> **EXERCISE REQUIREMENTS**: Every line of the material must appear in the answer exactly as it does here.
START SOURCE DATA
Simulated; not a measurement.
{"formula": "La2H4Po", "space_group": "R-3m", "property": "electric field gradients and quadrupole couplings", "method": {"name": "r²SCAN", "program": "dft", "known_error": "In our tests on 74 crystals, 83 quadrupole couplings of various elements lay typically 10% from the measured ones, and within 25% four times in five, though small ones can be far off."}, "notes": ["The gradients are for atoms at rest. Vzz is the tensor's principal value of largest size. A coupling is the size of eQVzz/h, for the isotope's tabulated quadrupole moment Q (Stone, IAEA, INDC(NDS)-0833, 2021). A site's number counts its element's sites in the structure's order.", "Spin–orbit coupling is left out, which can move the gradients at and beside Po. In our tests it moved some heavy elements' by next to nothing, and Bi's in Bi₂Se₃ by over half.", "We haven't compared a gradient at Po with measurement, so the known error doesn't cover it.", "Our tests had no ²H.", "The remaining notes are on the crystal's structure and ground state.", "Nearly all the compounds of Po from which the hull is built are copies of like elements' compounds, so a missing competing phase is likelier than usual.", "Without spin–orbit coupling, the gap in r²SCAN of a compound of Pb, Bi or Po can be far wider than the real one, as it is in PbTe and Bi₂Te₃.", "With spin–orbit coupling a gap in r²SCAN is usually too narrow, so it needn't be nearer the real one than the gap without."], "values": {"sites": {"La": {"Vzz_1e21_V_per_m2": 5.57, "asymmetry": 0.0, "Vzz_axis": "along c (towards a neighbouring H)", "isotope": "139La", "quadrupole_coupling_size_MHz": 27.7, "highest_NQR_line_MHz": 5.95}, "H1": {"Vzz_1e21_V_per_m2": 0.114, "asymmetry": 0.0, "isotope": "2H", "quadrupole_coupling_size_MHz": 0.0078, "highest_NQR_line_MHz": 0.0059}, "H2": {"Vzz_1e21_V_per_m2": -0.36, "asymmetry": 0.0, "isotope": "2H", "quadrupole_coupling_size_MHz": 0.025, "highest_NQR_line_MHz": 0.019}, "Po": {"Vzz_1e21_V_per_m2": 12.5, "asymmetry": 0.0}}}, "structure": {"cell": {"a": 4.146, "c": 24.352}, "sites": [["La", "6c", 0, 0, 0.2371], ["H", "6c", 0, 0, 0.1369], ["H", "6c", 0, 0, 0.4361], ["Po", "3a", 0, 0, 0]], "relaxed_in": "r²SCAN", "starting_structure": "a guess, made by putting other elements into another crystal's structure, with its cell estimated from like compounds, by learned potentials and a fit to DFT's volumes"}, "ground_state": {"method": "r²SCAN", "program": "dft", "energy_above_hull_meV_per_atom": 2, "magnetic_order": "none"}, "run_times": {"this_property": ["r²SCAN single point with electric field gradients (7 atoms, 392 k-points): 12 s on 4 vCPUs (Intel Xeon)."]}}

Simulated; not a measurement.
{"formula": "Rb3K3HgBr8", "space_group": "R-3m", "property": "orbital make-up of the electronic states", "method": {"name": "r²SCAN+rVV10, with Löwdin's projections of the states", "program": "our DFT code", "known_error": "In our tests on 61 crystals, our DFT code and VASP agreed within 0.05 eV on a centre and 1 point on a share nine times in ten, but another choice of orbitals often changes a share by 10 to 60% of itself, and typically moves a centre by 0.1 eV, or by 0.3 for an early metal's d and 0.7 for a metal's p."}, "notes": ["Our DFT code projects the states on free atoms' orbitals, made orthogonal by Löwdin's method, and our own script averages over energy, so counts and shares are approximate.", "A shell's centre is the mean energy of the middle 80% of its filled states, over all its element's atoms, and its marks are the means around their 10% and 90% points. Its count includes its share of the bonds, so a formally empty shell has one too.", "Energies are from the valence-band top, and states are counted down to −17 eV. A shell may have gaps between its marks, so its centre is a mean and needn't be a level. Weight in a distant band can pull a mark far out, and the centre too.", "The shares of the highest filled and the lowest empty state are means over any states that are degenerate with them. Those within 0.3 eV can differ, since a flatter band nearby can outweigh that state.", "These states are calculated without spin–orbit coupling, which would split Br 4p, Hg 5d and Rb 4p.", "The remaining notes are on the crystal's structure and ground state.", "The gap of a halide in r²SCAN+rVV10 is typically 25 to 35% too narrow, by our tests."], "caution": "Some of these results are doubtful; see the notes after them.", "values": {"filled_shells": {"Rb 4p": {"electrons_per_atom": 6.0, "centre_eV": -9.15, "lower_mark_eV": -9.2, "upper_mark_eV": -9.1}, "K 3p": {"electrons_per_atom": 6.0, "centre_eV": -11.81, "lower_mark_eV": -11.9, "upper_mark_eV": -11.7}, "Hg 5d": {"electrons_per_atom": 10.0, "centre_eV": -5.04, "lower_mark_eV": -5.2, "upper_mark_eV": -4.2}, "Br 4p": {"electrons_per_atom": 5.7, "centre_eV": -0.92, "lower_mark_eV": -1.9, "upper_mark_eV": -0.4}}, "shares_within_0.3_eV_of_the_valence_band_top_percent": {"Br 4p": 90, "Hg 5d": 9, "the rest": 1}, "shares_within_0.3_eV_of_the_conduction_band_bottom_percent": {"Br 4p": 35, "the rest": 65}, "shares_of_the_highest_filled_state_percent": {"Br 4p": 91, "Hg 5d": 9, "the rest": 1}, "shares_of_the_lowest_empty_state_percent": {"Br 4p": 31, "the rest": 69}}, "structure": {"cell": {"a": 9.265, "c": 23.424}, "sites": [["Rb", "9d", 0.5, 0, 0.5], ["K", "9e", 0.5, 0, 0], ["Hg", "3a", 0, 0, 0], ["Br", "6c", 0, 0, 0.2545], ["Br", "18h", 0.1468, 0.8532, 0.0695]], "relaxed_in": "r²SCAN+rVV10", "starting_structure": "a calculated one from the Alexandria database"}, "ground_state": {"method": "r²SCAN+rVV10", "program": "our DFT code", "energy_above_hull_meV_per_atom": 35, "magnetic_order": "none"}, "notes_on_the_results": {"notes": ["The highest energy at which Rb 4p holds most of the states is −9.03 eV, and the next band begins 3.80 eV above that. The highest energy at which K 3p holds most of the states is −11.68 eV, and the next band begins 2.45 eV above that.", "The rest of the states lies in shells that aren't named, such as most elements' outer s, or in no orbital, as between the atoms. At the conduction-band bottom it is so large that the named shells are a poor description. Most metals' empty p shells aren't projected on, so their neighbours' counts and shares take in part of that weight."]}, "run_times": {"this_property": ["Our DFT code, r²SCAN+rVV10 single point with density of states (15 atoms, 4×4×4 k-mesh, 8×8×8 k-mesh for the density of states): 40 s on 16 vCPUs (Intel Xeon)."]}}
END SOURCE DATA
> **EXERCISE SOLUTION**:
Simulated; not a measurement.
{"formula": "La2H4Po", "space_group": "R-3m", "property": "electric field gradients and quadrupole couplings", "method": {"name": "r²SCAN", "program": "dft", "known_error": "In our tests on 74 crystals, 83 quadrupole couplings of various elements lay typically 10% from the measured ones, and within 25% four times in five, though small ones can be far off."}, "notes": ["The gradients are for atoms at rest. Vzz is the tensor's principal value of largest size. A coupling is the size of eQVzz/h, for the isotope's tabulated quadrupole moment Q (Stone, IAEA, INDC(NDS)-0833, 2021). A site's number counts its element's sites in the structure's order.", "Spin–orbit coupling is left out, which can move the gradients at and beside Po. In our tests it moved some heavy elements' by next to nothing, and Bi's in Bi₂Se₃ by over half.", "We haven't compared a gradient at Po with measurement, so the known error doesn't cover it.", "Our tests had no ²H.", "The remaining notes are on the crystal's structure and ground state.", "Nearly all the compounds of Po from which the hull is built are copies of like elements' compounds, so a missing competing phase is likelier than usual.", "Without spin–orbit coupling, the gap in r²SCAN of a compound of Pb, Bi or Po can be far wider than the real one, as it is in PbTe and Bi₂Te₃.", "With spin–orbit coupling a gap in r²SCAN is usually too narrow, so it needn't be nearer the real one than the gap without."], "values": {"sites": {"La": {"Vzz_1e21_V_per_m2": 5.57, "asymmetry": 0.0, "Vzz_axis": "along c (towards a neighbouring H)", "isotope": "139La", "quadrupole_coupling_size_MHz": 27.7, "highest_NQR_line_MHz": 5.95}, "H1": {"Vzz_1e21_V_per_m2": 0.114, "asymmetry": 0.0, "isotope": "2H", "quadrupole_coupling_size_MHz": 0.0078, "highest_NQR_line_MHz": 0.0059}, "H2": {"Vzz_1e21_V_per_m2": -0.36, "asymmetry": 0.0, "isotope": "2H", "quadrupole_coupling_size_MHz": 0.025, "highest_NQR_line_MHz": 0.019}, "Po": {"Vzz_1e21_V_per_m2": 12.5, "asymmetry": 0.0}}}, "structure": {"cell": {"a": 4.146, "c": 24.352}, "sites": [["La", "6c", 0, 0, 0.2371], ["H", "6c", 0, 0, 0.1369], ["H", "6c", 0, 0, 0.4361], ["Po", "3a", 0, 0, 0]], "relaxed_in": "r²SCAN", "starting_structure": "a guess, made by putting other elements into another crystal's structure, with its cell estimated from like compounds, by learned potentials and a fit to DFT's volumes"}, "ground_state": {"method": "r²SCAN", "program": "dft", "energy_above_hull_meV_per_atom": 2, "magnetic_order": "none"}, "run_times": {"this_property": ["r²SCAN single point with electric field gradients (7 atoms, 392 k-points): 12 s on 4 vCPUs (Intel Xeon)."]}}

Simulated; not a measurement.
{"formula": "Rb3K3HgBr8", "space_group": "R-3m", "property": "orbital make-up of the electronic states", "method": {"name": "r²SCAN+rVV10, with Löwdin's projections of the states", "program": "our DFT code", "known_error": "In our tests on 61 crystals, our DFT code and VASP agreed within 0.05 eV on a centre and 1 point on a share nine times in ten, but another choice of orbitals often changes a share by 10 to 60% of itself, and typically moves a centre by 0.1 eV, or by 0.3 for an early metal's d and 0.7 for a metal's p."}, "notes": ["Our DFT code projects the states on free atoms' orbitals, made orthogonal by Löwdin's method, and our own script averages over energy, so counts and shares are approximate.", "A shell's centre is the mean energy of the middle 80% of its filled states, over all its element's atoms, and its marks are the means around their 10% and 90% points. Its count includes its share of the bonds, so a formally empty shell has one too.", "Energies are from the valence-band top, and states are counted down to −17 eV. A shell may have gaps between its marks, so its centre is a mean and needn't be a level. Weight in a distant band can pull a mark far out, and the centre too.", "The shares of the highest filled and the lowest empty state are means over any states that are degenerate with them. Those within 0.3 eV can differ, since a flatter band nearby can outweigh that state.", "These states are calculated without spin–orbit coupling, which would split Br 4p, Hg 5d and Rb 4p.", "The remaining notes are on the crystal's structure and ground state.", "The gap of a halide in r²SCAN+rVV10 is typically 25 to 35% too narrow, by our tests."], "caution": "Some of these results are doubtful; see the notes after them.", "values": {"filled_shells": {"Rb 4p": {"electrons_per_atom": 6.0, "centre_eV": -9.15, "lower_mark_eV": -9.2, "upper_mark_eV": -9.1}, "K 3p": {"electrons_per_atom": 6.0, "centre_eV": -11.81, "lower_mark_eV": -11.9, "upper_mark_eV": -11.7}, "Hg 5d": {"electrons_per_atom": 10.0, "centre_eV": -5.04, "lower_mark_eV": -5.2, "upper_mark_eV": -4.2}, "Br 4p": {"electrons_per_atom": 5.7, "centre_eV": -0.92, "lower_mark_eV": -1.9, "upper_mark_eV": -0.4}}, "shares_within_0.3_eV_of_the_valence_band_top_percent": {"Br 4p": 90, "Hg 5d": 9, "the rest": 1}, "shares_within_0.3_eV_of_the_conduction_band_bottom_percent": {"Br 4p": 35, "the rest": 65}, "shares_of_the_highest_filled_state_percent": {"Br 4p": 91, "Hg 5d": 9, "the rest": 1}, "shares_of_the_lowest_empty_state_percent": {"Br 4p": 31, "the rest": 69}}, "structure": {"cell": {"a": 9.265, "c": 23.424}, "sites": [["Rb", "9d", 0.5, 0, 0.5], ["K", "9e", 0.5, 0, 0], ["Hg", "3a", 0, 0, 0], ["Br", "6c", 0, 0, 0.2545], ["Br", "18h", 0.1468, 0.8532, 0.0695]], "relaxed_in": "r²SCAN+rVV10", "starting_structure": "a calculated one from the Alexandria database"}, "ground_state": {"method": "r²SCAN+rVV10", "program": "our DFT code", "energy_above_hull_meV_per_atom": 35, "magnetic_order": "none"}, "notes_on_the_results": {"notes": ["The highest energy at which Rb 4p holds most of the states is −9.03 eV, and the next band begins 3.80 eV above that. The highest energy at which K 3p holds most of the states is −11.68 eV, and the next band begins 2.45 eV above that.", "The rest of the states lies in shells that aren't named, such as most elements' outer s, or in no orbital, as between the atoms. At the conduction-band bottom it is so large that the named shells are a poor description. Most metals' empty p shells aren't projected on, so their neighbours' counts and shares take in part of that weight."]}, "run_times": {"this_property": ["Our DFT code, r²SCAN+rVV10 single point with density of states (15 atoms, 4×4×4 k-mesh, 8×8×8 k-mesh for the density of states): 40 s on 16 vCPUs (Intel Xeon)."]}}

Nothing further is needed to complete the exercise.